Jacked: The Unauthorised Behind-The-Scenes Story of Grand Theft Auto was the opener in my week’s worth of happy holiday reading by the pool, and sadly for me it’s found lacking when compared to that previous work.
Through interviews with the industry’s major players, those involved at DMA Design who created the first games and a few of its biggest critics, Jacked aims to tell the story of Rockstar Games’ trials and tribulations in releasing some of the best-selling titles of all time: the GTA series.
It’s somewhere between quite likely and downright obvious to all but me that the title ‘Jacked’ serves as both a reference to the jacking of one’s car in the GTA games and Jack Thompson, but for me the two narratives served up in this book – Rockstar’s rise to the top and battles against censorship, and Jack Thompson’s moral crusade to see games of this ilk handled more responsibly – are in no danger of ever clashing as such an eponymously-placed pun would suggest they do.
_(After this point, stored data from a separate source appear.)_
## KN₃ (R3̄m)
r²SCAN results
average electron effective mass: 1.05 mₑ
compound & system & theory & remark & result \\
\hline
a-Si3N4 slab terminated by NH2 (4.3 nm⁻²) and NH (4.3 nm⁻²) & reaction RuO4 → RuO4* (in which the surface's Si-N bond parts) at a full inhibitor layer of 1,2,4-triazole (bound by triazole + NH2* → C2H2N3* + NH3; 3.4 per nm²), 1.16 nm² slab cell, gas phase at 10 Pa & transition-state theory on rev-vdW-DF2//r2SCAN+rVV10 & not checked against measurements; a structure isn't fully relaxed; from a constrained structure, not a true saddle; its edge-sharing tetrahedra may be unusually reactive; one patch of a glass that a learned potential made; the slab has a lower form; with estimated vibrations & log10 k_fwd (k_fwd in s⁻¹, adsorbed reactant) at 250 °C -20.2 \\
dried a-SiO2 substrate with strained Si exposed at the surface and free OH at 1.4 groups/nm² & reaction [C6H6N]* + Ru(tmm)(CO)3 → [C6H6N]Ru(tmm)(CO)2* + CO (Ru(tmm)(CO)3 = tricarbonyl(trimethylenemethane)ruthenium) at a full inhibitor layer of aniline (bound by aniline → C6H6N* + H*; 1.4 per nm²), less one molecule per cell,, 1.45 nm² slab cell, gas phase at 10 Pa & transition-state theory on optB88-vdW//r2SCAN+rVV10 & not checked against measurements; an unconfirmed saddle; one patch of a glass that a learned potential made; the slab has a lower form; with estimated vibrations & log10 k_fwd (k_fwd in s⁻¹, adsorbed reactant) at 250 °C -6.8 \\
amorphous HfO2 surface with an OH density of 6.7 nm⁻² & reaction HfCp2Cl2 → HfC10H10Cl* + Cl* (HfCp2Cl2 = dichlorobis(cyclopentadienyl)hafnium), 1.19 nm² slab cell, gas phase at 10 Pa & transition-state theory on ωB97M-V//r2SCAN+rVV10 & r2SCAN+rVV10 missed its lab check on sticking probabilities; one patch of a glass that a learned potential made; the saddle covers only part of the step; with estimated vibrations & log10 k_fwd (k_fwd in s⁻¹, adsorbed reactant) at 250 °C -0.2 \\
amorphous Al2O3 surface with an OH density of 7.2 nm⁻² & reaction MoCl5 → MoCl4* + Cl* at a full inhibitor layer of pivalic acid (bound by tBuCOOH + OH* → C5H9O2* + H2O; 3.6 per nm²), 1.11 nm² slab cell, gas phase at 10 Pa & transition-state theory on rev-vdW-DF2//r2SCAN+rVV10 & not checked against measurements; from a constrained structure, not a true saddle; one patch of a glass that a learned potential made; the slab has a lower form; with estimated vibrations & log10 k_fwd (k_fwd in s⁻¹, adsorbed reactant) at 400 °C -17.5 \\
Simulation summary

NiPtTeO6 [P42nm]; r2SCAN+U; gap slope with pressure 28.2 meV/GPa; calculated gap slope with log volume -5.99 eV; calculated least direct gap slope with log volume -5.99 eV; log moment slope with log volume 0.02; hydrostatic bulk modulus 212 GPa
NaYMgWO6 [P21]; r2SCAN; gap slope with pressure 12.0 meV/GPa; calculated gap slope with log volume -1.69 eV; calculated least direct gap slope with log volume -1.77 eV; hydrostatic bulk modulus 141 GPa
MgNb₃O₈ [Cm, monoclinic]; r2SCAN; gap slope with pressure -34.3 meV/GPa; calculated gap slope with log volume 4.50 eV; calculated least direct gap slope with log volume 5.69 eV; log moment slope with log volume 13.4; hydrostatic bulk modulus 131 GPa
MgMn₂Sb₄O₁₂ [P1, triclinic]; r2SCAN+U; gap slope with pressure -13.7 meV/GPa; calculated gap slope with log volume 1.23 eV; calculated least direct gap slope with log volume 1.18 eV; log moment slope with log volume 0.03; hydrostatic bulk modulus 89.7 GPa
Cu10Hg3Zn2Sn5S20 [C2]; r2SCAN; gap slope with pressure 28.9 meV/GPa; calculated gap slope with log volume -2.13 eV; hydrostatic bulk modulus 73.5 GPa
Sr₆MgRu₂O₁₂ [C2/m, monoclinic]; r2SCAN; gap slope with pressure 1.4 meV/GPa; calculated gap slope with log volume -0.18 eV; log moment slope with log volume 0.34; hydrostatic bulk modulus 124 GPa
Ba3In2O5Se [P4/mmm]; r2SCAN; gap slope with pressure 97.3 meV/GPa; calculated gap slope with log volume -7.37 eV; calculated least direct gap slope with log volume -7.37 eV; hydrostatic bulk modulus 75.8 GPa
AuSeO3 [P-1]; r2SCAN+rVV10; gap slope with pressure -31.9 meV/GPa; calculated gap slope with log volume 0.85 eV; calculated least direct gap slope with log volume 0.87 eV; hydrostatic bulk modulus 26.8 GPa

That to me is the book’s biggest weakness; aside from one minor scene setup in this narrative combining both stories, opposing key players like Thompson and Rockstar’s Sam Houser are on completely different trajectories with no – literal or metaphorical – collision in sight. To me it’s like painstakingly setting up a Rocky film, but having both Rocky and Drago each fight someone else when the plot reaches boiling point.
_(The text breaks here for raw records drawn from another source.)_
Computed values

1. Ta_i in amorphous Ta<sub>75</sub>Si<sub>25</sub>, relaxed from the largest voids, site-averaged: r2SCAN meta-GGA (remark: a learned potential made the glass) Q<sub>B</sub>(Ta), relaxed site 0.28 e, Bader volume of Ta at its equilibrium site 17.0 Å3, atomic magnetic moment of Ta at a local energy minimum 0.0 μ_B, equilibrium distance between Ta and the closest atom 2.59 angstrom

Task: estimate the LAK result for L12 MgAg3 [Pm-3m] (remark: not checked against measurements).
Answer: resistivity–mean free path product, constant-λ approximation 8.62 ×10⁻¹⁶ Ω m²

Task: estimate the LAK result for Hg [P6/mmm] (r2SCAN structure) (remark: the lattice has imaginary phonons at 295 K in one or more functionals).
Answer: a-axis ρ₀λ figure of merit in the constant-mean-free-path approximation 32.6 ×10⁻¹⁶ Ω m², product of bulk resistivity and electron mean free path for current along c, with constant mean free path 50.3 ×10⁻¹⁶ Ω m² and resistivity times electron mean free path (same λ for all states, from the directional mean of the conductivity) 36.9 ×10⁻¹⁶ Ω m²

Task: estimate the r2SCAN + SOC result for hexagonal indium tantalum sulfide InTaS₂ [P-6m2, no. 187] (r2SCAN structure).
Answer: a-axis ρ₀λ figure of merit in the constant-mean-free-path approximation 17.7 ×10⁻¹⁶ Ω m², product of bulk resistivity and electron mean free path for current along c, with constant mean free path 37.6 ×10⁻¹⁶ Ω m² and resistivity times electron mean free path (same λ for all states, from the directional mean of the conductivity) 21.5 ×10⁻¹⁶ Ω m²

Task: estimate the HSE06 result for orthorhombic scandium iridium germanide ScIrGe [Pnma, no. 62] (r2SCAN structure, axes b < a < c) (remark: its Fermi surface is small, so slight doping could change this greatly).
Answer: a-axis ρ₀λ figure of merit in the constant-mean-free-path approximation 205 ×10⁻¹⁶ Ω m², resistivity–mean free path product for transport along b, constant-λ approximation 143 ×10⁻¹⁶ Ω m², product of bulk resistivity and electron mean free path for current along c, with constant mean free path 147 ×10⁻¹⁶ Ω m² and resistivity times electron mean free path (same λ for all states, from the directional mean of the conductivity) 161 ×10⁻¹⁶ Ω m²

Computed values

crystal & symmetry & method & ΔH_f [eV per atom] \\
\hline
MnIrO4 & Cmmm & r2SCAN & -1.44 \\
TaSbO4 & P21/c & HSE06 & -2.23 \\
MgHf(BO3)2 & R-3 & r2SCANh & -3.09 \\
monoclinic TiB4 & C2/m, no. 12 & r2SCAN & -0.52 \\
cubic ZrSe2 & Fd-3m, no. 227 & r2SCAN+rVV10 & -1.56 \\
LiGaGeSe4 & I-4 & r2SCAN+rVV10 & -0.72 \\
rhombohedral HfTi2C2 & R-3m, no. 166 & r2SCAN & -0.84 \\
cubic Y3Pd20Si6 & Fm-3m, no. 225 & r2SCAN & -0.83 \\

Simulation summary

crystal  symmetry  case  theory  remark  result
amorphous InGaZnO4  -  O atom (bonded to 2 Ga and 1 Zn; 2.41 Å from the defect) at interstitial H (charge -1; as H on metal; nearest metals Ga at 1.8 Å, In at 2.0 Å, Zn at 2.3 Å, Ga at 2.9 Å and In at 3.2 Å)  HSE06 on r2SCAN geometries  such values missed their lab check; a learned potential made the glass; usually not the lowest form at this charge; includes a lasting rearrangement of the glass  ¹⁷O C_Q 6.12 MHz
Hf (hafnium)  P6₃/mmc  Co_{Hf}  optB86b-vdW on r2SCAN geometries  not checked against measurements  dissolution energy of Co, referenced to bulk Co 0.81 eV
dissociative ionization of gaseous ZrF₄(OH₂) into ZrF₃(OH₂) + F⁺ + 2 e⁻ by electron impact  -  -  B2GP-PLYP-D3(BJ)//ωB97X-D3(BJ)  not checked against measurements  thermochemical onset at 0 K 24.10 eV
SiH₄ adsorbate on Si(111) with a complete Si–CH₃ termination layer  -  adsorbed as the whole molecule, 0.87 per square nanometre  RPA@PBEsol//r2SCAN+rVV10  not checked against measurements  adsorbate binding energy E_b (more negative = stronger binding) -0.10 eV
the gas-phase dissociative ionization e⁻ + TiCl3(NEtMe) → TiCl3 + NEtMe⁺ (rearranged) + 2 e⁻  -  -  ωB97M-V//ωB97X-D3(BJ)  not checked against measurements  thermochemical onset at 0 K 8.09 eV
gas-phase dissociative ionization e⁻ + RhCp(NCMe) → Rh(NCMe) + Cp⁺ + 2 e⁻  -  NCMe: acetonitrile  B2GP-PLYP-D3(BJ)//ωB97X-D3(BJ)  not checked against measurements  thermochemical onset at 0 K 11.37 eV
In-Ga-Zn oxide (amorphous, 1:3:6 metal atomic ratio)  -  O atom (bonded to 1 In, 1 Ga and 2 Zn; 2.93 Å from the defect) at an O vacancy holding one H (charge +1; as H on metal; the missing O was bonded to 1 In, 2 Ga and 1 Zn; nearest metals Ga at 1.8 Å, Zn at 1.9 Å, In at 2.6 Å, Ga at 2.9 Å and Ga at 3.3 Å)  r2SCAN  such values missed their lab check; a learned potential made the glass; includes a lasting rearrangement of the glass  ¹⁷O C_Q 2.30 MHz; electric field gradient asymmetry parameter 0.47
N_O in amorphous In-Ga oxide (In:Ga = 3:1)  -  O site, originally CN = 4 with r(O–In) = 2.15, 2.16, 2.17, 2.21 Å  HSE06 (relaxed in HSE06)  a learned potential made the glass; not checked against measurements, and a related check on crystals missed; one site in one model  reaction energy for filling the oxygen vacancy with ½N₂ (charge state 0 → -1, Fermi level at the CBM, negative if favorable) -0.18 eV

Kushner employs a lot of dramatic licence in his work; it worked to great effect in Masters because the main men behind id Software were there to tell their side of the story. Aside from the early days of GTA games at DMA Design, whose key employees were involved during the research for this book, and the full timeline of Thompson’s attempts (of varying degrees of success) to shut down the industry’s worst offenders, there’s precious little here from the main protagonists – actual Rockstar employees – to corroborate how the story goes.
Nowhere is this more obvious than during the section about the ‘Hot Coffee’ scandal – an apparent mini-game in San Andreas which…well, you all know what it is. In taking such great pains to spell out Rockstar’s reluctance to comment on their PR gaffe during the event, it’s made obvious that the company still chooses not to join any ongoing gaming discussion…including the one between these covers. Kushner instead relies on the testimony of the Dutch hacker who discovered the hidden code alongside other non-Rockstar bodies who had to bear the brunt of the authorities’ crackdown.
The attempt to shape a narrative around and about its subject has been known to work (and does so to brilliant effect, for example, in Disgusting Bliss about its equally silent subject, Chris Morris) but when it’s applied to an entire company that would rather see the myth than the truth printed in the first place, and stay well away from the lines of communication in general, there’s just one too many holes in the same wall that so neatly fits, again for example, the shape of Morris in Bliss for me to really recommend this book.